Since the Crusades, blacksmiths have known that adding carefully controlled amount of carbon into swords could dramatically improve the properties of their blades. The pinnacle of this was the fabled Damascus steel: modern research has shown that Damascus steel swords actually contain carbon nanotubes, making them arguably the first commercial application of nanotechnology.

In the modern world, chemical doping is a vital tool in semiconductor electronics, but we can go further than that. Random impurities are usually thought of as detrimental to material properties, but in fact they can trigger the formation of wholly new exotic phases of matter with a vast array of potential technological applications.

In particular, one of the main focuses of my research is a phenomenon called many-body localisation (MBL). MBL occurs when disorder prevents an interacting material from reaching thermal equilibrium.

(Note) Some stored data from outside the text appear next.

Computed values

We ran r2SCAN+rVV10 on V$_{\mathrm{Te}}$ (q = 0) in ordered Cd$_{0.5}$Zn$_{0.5}$Te (#160) (3a position, fractional coordinates 0, 0, 0.62, tellurium-rich environment) and found that its formation energy is 2.10 eV.

We ran r2SCAN with HSE06 band edges on V$_{\mathrm{O}}$ in Sr$_2$HfO$_4$ (#142) (crystallographic site 16d, x/a = 0, y/b = 0.25, z/c = 0.29) (remark: further charges may be stable; The perfect crystal gains by a distortion that a defect or a carrier set off in another calculation, so it is probably unstable at 0 K, and these numbers are for the undistorted form) and found that its emission width at 300 K (hole capture at charge +1) is 0.59 eV.

When V$_{\mathrm{Li}}$ in Li$_8$Ta$_2$O$_9$ (#2) (Wyckoff 2i, x = 0.45, y = 0.12, z = 0.26, growth conditions giving the defect its lowest formation energy) is calculated with r2SCAN with HSE06 band edges, the formation energy with Fermi level in mid gap is 0.53 eV.

When C$_{12}$H$_{16}$AgBF$_4$N$_4$O$_2$ (111) (#81) (N (out of CN) termination above 2 H (out of CH$_2$N), half a layer of C, HF, H, C$_3$H$_3$, half a layer of H and CH, from the bulk band edges) is calculated with r2SCAN+rVV10, the ionization potential is 6.99 eV.

We ran r2SCAN on AlSiP$_3$ (001) (#62) (2 P termination above P) and found that its surface energy is 0.76 J/m2.

When wurtzite MgTe (21$\bar{3}$0) (MgTe termination above MgTe, from the bulk band edges) is calculated with HSE06, the electron affinity is 2.99 eV.

We ran r2SCAN+rVV10 on C$_{12}$H$_8$Cl$_2$FeN$_4$ (010) (#14) (N termination above H, CH, N and C and, on the other side, Cl termination above Fe) and found that its mean surface energy is 0.30 J/m², its empty surface states below conduction bottom is 0.13 eV and its mean tensile surface stress averaged over directions is 0.1 N/m.

When Cu3Au-type TaIr$_3$ (110) (TaIr termination above 2 Ir) is calculated with r2SCAN, the work function is 3.97 eV.

We ran r2SCAN on the (010) surface of YPd2Ge (Pnma) (ending in half a plane of Pd over YGe) and found that its work function is 3.83 eV.

When a random alloy of Y0.5Pr0.5VO3 (Pnma) is calculated with r2SCAN+U, the mean nearest neighbour distances (Y–O) is 2.45 Å and the mean nearest neighbour distances (Pr–O) is 2.53 Å.

We ran RPA+ on r2SCAN's orbitals on Mg migration by the interstitial mechanism in SiO2 (α-quartz, charge +2) (remark: this method missed its lab check) and found that its migration barrier (along [0 0 1]) is 0.10 eV.

When N$_{\mathrm{Se}}$ in AgCd$_2$InSe$_4$ (#121) (growth conditions most conducive to defect formation) is calculated with r2SCAN+rVV10 with HSE06 band edges (remark: further charges may be stable), the formation energy with Fermi level in mid gap is 3.71 eV.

These enigmatic phases of matter display quantum mechanical properties more commonly seem in delicate, low-temperature experiments, yet their failure to equilibrate renders them largely insensitive to thermal effects. This means that their quantum mechanical properties are unusually robust, and MBL could be a mechanism by which we can stabilise and protect quantum mechanical effects that would usually be destroyed outside of controlled lab conditions.